FINDING ALDUS

At his Aldine press, founded in Venice in 1494, pioneering publisher Aldus Pius Manutius established the modern use of the semicolon, commissioned the Bembo and Garamond fonts, and created the first italic typeface. He is perhaps best known for pioneering a portable book size, the precursor to the paperback. Unfortunately, no one is certain exactly where his press was located.

In 2015, to commemorate the 500th anniversary of Aldus’s death, New York’s Grolier Club, a storied society of bibliophiles, staged an exhibition celebrating his accomplishments. At the show’s opening party, Johannes Knoops, associate professor of Interior Design, heard an intriguing opinion from George Fletcher, one of the curators: Fletcher, along with four other Aldus scholars, thought that  the two plaques identifying the site of the press, placed in 1828 and 1877, were in the wrong location. They believed the press had operated in a building down the street. Knoops decided to investigate. By studying historical maps and writings, and with some deduction of his own, he built a sturdy case in favor of that nearby location.
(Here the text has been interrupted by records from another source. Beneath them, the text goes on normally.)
Relaxed structures from a DFT study of an O vacancy holding one H in amorphous InGaZnO4 of low density (5.53 g/cm³)

They can include metastable forms and reference structures, such as a clean host or a free molecule. Learned potentials proposed many of the starting structures, and made any amorphous part.

A periodic cell (24 Ga, 24 In, 96 O and 24 Zn atoms), relaxed in r2SCAN:
168
Lattice="13.0894 0 0 0 13.0894 0 0 0 13.0894" pbc="T T T"
In 1.111 0.296 0.013
Zn 3.782 4.274 0.171
O 9.796 6.853 0.199
O 8.174 9.47 0.156
Ga 4.049 0.922 0.314
O 7.617 2.152 0.282
In 9.709 10.916 0.286
O 11.611 12.06 0.328
Ga 9.363 2.394 0.49
Zn 11.461 7.696 0.529
In 12.997 10.348 0.529
O 9.492 4.269 0.655
O 12.943 6.268 0.783
O 1.98 3.804 0.867
O 4.281 10.507 0.915
O 4.729 2.52 1.007
O 5.443 8.045 0.979
O 1.436 8.902 1.215
Zn 5.768 11.76 1.239
O 2.913 0.054 1.477
O 0.14 1.248 1.534
O 11.26 9.431 1.482
Zn 2.607 11.038 1.518
Ga 6.494 2.041 1.627
Zn 7.315 8.674 1.592
O 4.361 5.265 1.865
O 10.25 1.778 1.96
Ga 5.669 6.53 2.007
O 9.292 12.049 1.997
Ga 1.135 2.688 2.076
O 0.835 11.486 2.066
In 9.294 5.685 2.197
O 7.493 6.708 2.175
In 11.283 13.084 2.229
O 6.191 0.334 2.314
O 6.622 10.437 2.435
Zn 4.745 9.33 2.479
O 12.769 3.748 2.66
Zn 4.381 3.473 2.88
In 12.812 5.799 2.861
O 10.917 6.828 3.021
Ga 11.171 2.867 3.112
O 6.403 3.192 3.118
Zn 1.622 8.626 3.107
Ga 8.113 11.326 3.172
O 2.509 2.316 3.315
Zn 2.783 0.34 3.413
O 3.104 9.842 3.404
O 1.481 6.706 3.52
O 4.874 7.421 3.547
In 11.117 9.582 3.545
O 9.948 4.141 3.616
Zn 3.321 6.116 3.578
O 11.669 11.625 3.705
O 9.034 9.853 3.759
Ga 0.387 11.406 3.821
Ga 5.959 0.033 4.104
O 11.774 1.395 4.063
O 4.28 12.51 4.303
O 0.293 9.576 4.365
O 3.874 4.451 4.544
O 1.65 12.335 4.736
O 7.496 12.266 4.653
Ga 6.853 2.808 4.858
Ga 10.799 6.665 4.937
O 7.477 7.732 5.037
Zn 2.392 3.106 5.071
O 12.328 5.664 5.072
Ga 5.646 8.009 5.126
O 5.604 1.525 5.205
In 3.548 10.779 5.199
O 8.438 1.925 5.298
O 10.574 8.457 5.316
Ga 8.743 9.017 5.354
O 5.364 9.758 5.521
Zn 1.104 6.313 5.572
In 9.397 3.761 5.715
O 9.4 5.815 5.681
Ga 11.505 1.104 5.831
O 2.972 6.696 5.878
O 1.306 4.315 6.12
O 7.074 4.134 6.157
Ga 4.196 5.328 6.183
Ga 0.706 9.56 6.253
O 10.399 12.801 6.281
O 5.483 6.655 6.429
In 8.376 0.035 6.478
O 2.6 1.698 6.5
O 11.067 2.826 6.519
In 7.53 6.211 6.531
O 0.294 7.838 6.667
O 2.54 9.569 6.682
In 4.49 0.83 6.785
In 1.396 12.912 6.806
O 8.237 9.829 6.889
O 13.076 11.11 6.906
In 12.488 4.32 6.963
Zn 6.425 10.513 7.011
O 3.422 12.112 6.994
O 12.784 0.885 7.101
O 6.397 12.552 7.243
O 4.049 4.052 7.416
Zn 3.139 7.816 7.403
Zn 2.216 3.333 7.724
In 11.161 11.384 7.838
O 11.506 5.952 7.881
O 9.182 4.032 8.019
Ga 12.139 7.678 7.99
Zn 7.306 3.498 8.121
O 7.943 1.566 8.235
O 10.908 9.144 8.222
O 8.262 6.896 8.293
Zn 8.935 8.718 8.383
O 5.224 9.668 8.398
Zn 9.807 2.267 8.521
O 9.269 11.975 8.502
O 0.418 3.49 8.636
In 3.523 10.816 8.613
O 5.024 1.478 8.778
Ga 6.603 0.435 8.87
O 1.515 0.26 8.988
Zn 13.026 1.566 8.968
In 9.805 5.746 9.125
O 2.914 7.056 9.121
Zn 4.643 3.641 9.207
O 1.802 10.237 9.487
O 6.354 4.327 9.557
O 13.009 7.899 9.584
O 11.195 1.814 9.686
O 2.867 3.15 9.741
Zn 1.72 8.389 9.855
Ga 5.949 8.952 9.935
O 11.899 11.363 9.912
O 7.784 9.263 9.979
In 3.139 1.107 10.06
O 3.901 12.248 10.128
O 6.776 12.339 10.215
Zn 1.268 4.228 10.303
In 8.628 11.267 10.312
O 5.42 7.252 10.387
O 10.162 7.385 10.392
In 11.567 9.116 10.43
In 0.818 11.816 10.382
O 10.095 4.476 10.825
Ga 6.235 5.64 10.843
Ga 3.543 6.562 10.843
Ga 11.312 3.088 11.087
Ga 5.303 11.856 11.242
O 0.03 0.554 11.26
O 5.371 10.029 11.329
In 11.128 0.041 11.485
O 12.926 3.731 11.511
O 1.833 5.75 11.534
O 9.998 9.931 11.455
O 4.578 5.17 11.678
O 7.787 6.127 11.659
O 2.97 8.145 11.727
In 8.721 8.171 11.713
O 9.238 12.445 11.887
O 2.801 1.242 12.101
O 10.562 1.947 12.288
Ga 9.374 5.35 12.264
O 12.625 8.696 12.263
O 1.311 11.405 12.406
Zn 4.383 9.066 12.708
In 1.253 7.519 12.766
O 5.366 12.868 12.761
Zn 0.594 4.667 12.948

A periodic cell (24 Ga, 1 H, 24 In, 95 O and 24 Zn atoms, net moment 1 μB), relaxed in r2SCAN:
168
Lattice="13.0894 0 0 0 13.0894 0 0 0 13.0894" pbc="T T T"
In 1.084 0.254 0.079
Zn 3.562 4.335 0.127
O 8.093 9.566 0.149
Ga 3.996 0.923 0.233
O 7.605 2.372 0.176
O 9.72 6.971 0.296
Ga 9.37 2.539 0.384
O 9.702 4.389 0.418
In 9.762 10.842 0.37
O 11.639 12.039 0.395
Zn 11.438 7.681 0.649
In 13.033 10.308 0.582
O 4.603 2.586 0.819
O 1.76 3.766 0.751
O 12.88 6.213 0.801
O 4.272 10.495 0.88
O 5.397 8.044 1
Zn 5.761 11.757 1.122
O 1.455 8.84 1.231
Ga 6.384 2.172 1.415
O 2.89 0.068 1.451
O 11.227 9.479 1.523
Zn 2.619 11.047 1.498
O 0.07 1.196 1.601
Zn 7.269 8.656 1.551
O 10.218 1.844 1.847
O 4.219 5.356 1.853
O 9.311 12.041 2.035
O 6.016 0.455 2.096
Ga 1.002 2.709 2.061
In 9.297 5.761 2.055
Ga 5.616 6.531 2.052
O 0.854 11.444 2.108
O 7.449 6.73 2.195
In 11.227 0.028 2.279
O 6.594 10.496 2.389
Zn 4.765 9.349 2.483
Zn 4.188 3.509 2.717
O 12.688 3.739 2.75
O 6.196 3.255 2.912
In 12.802 5.806 2.904
O 10.94 6.938 3.007
Ga 11.032 2.911 3.093
Zn 1.675 8.626 3.12
O 2.416 2.356 3.246
Ga 8.059 11.356 3.161
Zn 2.668 0.385 3.368
O 3.144 9.901 3.412
O 9.896 4.284 3.512
O 1.483 6.715 3.537
O 4.942 7.47 3.631
In 11.057 9.638 3.582
Zn 3.345 6.148 3.707
O 11.683 11.64 3.784
Ga 5.847 0.254 3.885
O 8.982 9.95 3.874
Ga 0.401 11.366 3.867
O 11.434 1.378 4.084
O 0.396 9.549 4.418
O 7.404 12.521 4.44
O 4.229 12.738 4.385
O 3.867 4.341 4.485
Ga 6.579 3.225 4.685
O 1.628 12.403 4.702
Ga 10.805 6.782 4.911
Zn 2.38 3.143 5.034
O 8.214 2.467 5.137
O 12.33 5.767 5.092
O 5.781 1.612 5.246
Ga 5.691 8.11 5.222
In 3.63 10.853 5.178
O 7.502 7.837 5.287
O 10.604 8.57 5.375
Ga 8.768 9.12 5.488
O 5.491 9.923 5.463
O 6.371 4.767 5.607
Zn 1.206 6.317 5.591
In 9.435 3.991 5.7
O 9.37 6.011 5.656
O 3.118 6.558 5.78
Ga 11.299 1.236 5.89
In 7.903 0.638 6.097
O 1.331 4.348 6.112
Ga 4.527 5.247 6.066
Ga 0.962 9.435 6.252
O 11.115 3.037 6.35
O 2.556 1.73 6.467
O 9.85 0.374 6.677
In 4.443 0.851 6.667
In 7.494 6.201 6.722
O 5.408 6.96 6.711
O 2.789 9.438 6.668
O 0.4 7.783 6.766
In 1.375 12.953 6.761
In 12.538 4.377 6.927
O 0.314 11.003 6.933
O 12.599 0.695 7.029
O 8.35 10.088 6.992
Zn 6.474 10.63 7.019
O 3.403 12.119 6.961
O 6.38 12.688 7.201
O 4.11 4.095 7.403
Zn 3.557 7.604 7.376
Zn 2.279 3.434 7.709
O 8.632 4.44 7.701
O 11.514 5.914 7.925
In 11.537 11.103 7.899
Ga 12.242 7.587 8.077
O 8.27 7.104 8.394
Zn 8.918 8.874 8.396
O 10.938 8.961 8.418
O 5.306 9.743 8.394
In 3.486 10.729 8.508
Zn 9.741 0.733 8.599
O 7.936 1.526 8.599
O 0.408 3.415 8.567
O 4.917 1.463 8.737
Zn 12.941 1.532 8.839
O 1.423 0.274 8.944
Ga 6.474 0.444 8.905
In 9.739 5.775 9.003
Zn 4.757 3.598 9.123
O 2.921 6.995 9.089
H 9.361 12.13 9.082
Zn 7.949 3.388 9.178
O 1.793 10.185 9.468
O 11.129 1.565 9.606
O 2.874 3.209 9.713
O 13.031 7.772 9.714
Zn 1.754 8.339 9.807
O 6.378 4.213 9.875
Ga 5.93 8.923 9.925
In 3.06 1.145 9.993
O 12.025 11.204 10.012
O 7.773 9.29 10.052
O 3.757 12.217 10.057
O 6.666 12.249 10.167
Zn 1.175 4.187 10.261
O 5.409 7.224 10.362
In 0.936 11.806 10.435
O 9.613 4.177 10.493
In 8.523 11.245 10.497
In 11.652 9.065 10.554
Ga 11.069 3.012 10.83
Ga 3.486 6.515 10.816
O 10.142 6.879 10.777
Ga 6.18 5.643 11.011
Ga 5.144 11.796 11.174
O 0.047 0.487 11.327
O 12.585 3.907 11.277
O 5.279 9.979 11.305
O 1.762 5.666 11.54
O 9.991 9.811 11.466
In 11.166 0.01 11.607
O 2.91 8.084 11.719
O 4.496 5.24 11.766
O 7.703 6.182 11.832
In 8.647 8.158 11.79
O 2.719 1.179 12.039
Ga 9.477 5.508 12.028
O 9.271 12.375 12.006
O 10.486 1.93 12.17
O 12.615 8.646 12.371
O 1.357 11.359 12.47
Zn 4.314 9.012 12.709
O 5.295 12.856 12.655
Zn 0.338 4.607 12.826
In 1.235 7.424 12.804

A periodic cell (24 Ga, 1 H, 24 In, 95 O and 24 Zn atoms, net moment 1 μB), relaxed in HSE06:
168
Lattice="13.0894 0 0 0 13.0894 0 0 0 13.0894" pbc="T T T"
In 1.081 0.245 0.072
Zn 3.584 4.336 0.133
Ga 3.979 0.919 0.218
O 7.589 2.367 0.2
O 8.121 9.536 0.167
O 9.732 6.954 0.272
Ga 9.349 2.547 0.369
O 9.673 4.389 0.391
In 9.754 10.828 0.381
O 11.616 12.026 0.427
In 13.014 10.301 0.595
Zn 11.435 7.665 0.705
O 4.594 2.571 0.812
O 1.772 3.754 0.756
O 12.908 6.213 0.816
O 4.261 10.494 0.89
O 5.391 8.045 1.018
Zn 5.734 11.763 1.132
O 1.434 8.846 1.237
O 2.878 0.063 1.435
Ga 6.362 2.158 1.424
Zn 2.595 11.039 1.471
O 0.079 1.19 1.586
Zn 7.258 8.649 1.554
O 11.223 9.476 1.561
O 10.25 1.84 1.794
O 4.233 5.348 1.857
In 9.282 5.73 2.025
O 9.314 12.025 2.046
O 6.015 0.446 2.107
Ga 1.005 2.699 2.056
Ga 5.617 6.529 2.059
O 0.842 11.431 2.115
O 7.448 6.704 2.176
In 11.215 0.026 2.286
O 6.593 10.494 2.387
Zn 4.751 9.351 2.484
Zn 4.177 3.51 2.728
O 12.684 3.729 2.738
O 6.171 3.221 2.931
In 12.821 5.786 2.905
O 10.935 6.851 2.956
Ga 11.023 2.908 3.064
Zn 1.656 8.634 3.128
Ga 8.039 11.367 3.158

A monthlong residency from the Cini Foundation and an FIT faculty grant brought him back to Venice in 2017 to continue his research, and a yearlong sabbatical for the 2018–19 academic year will enable him to finish the project. He aims to publish his findings, convince the city to relocate the plaques, and design a contemporary memorial for Manutius in keeping with the great printer’s legacy.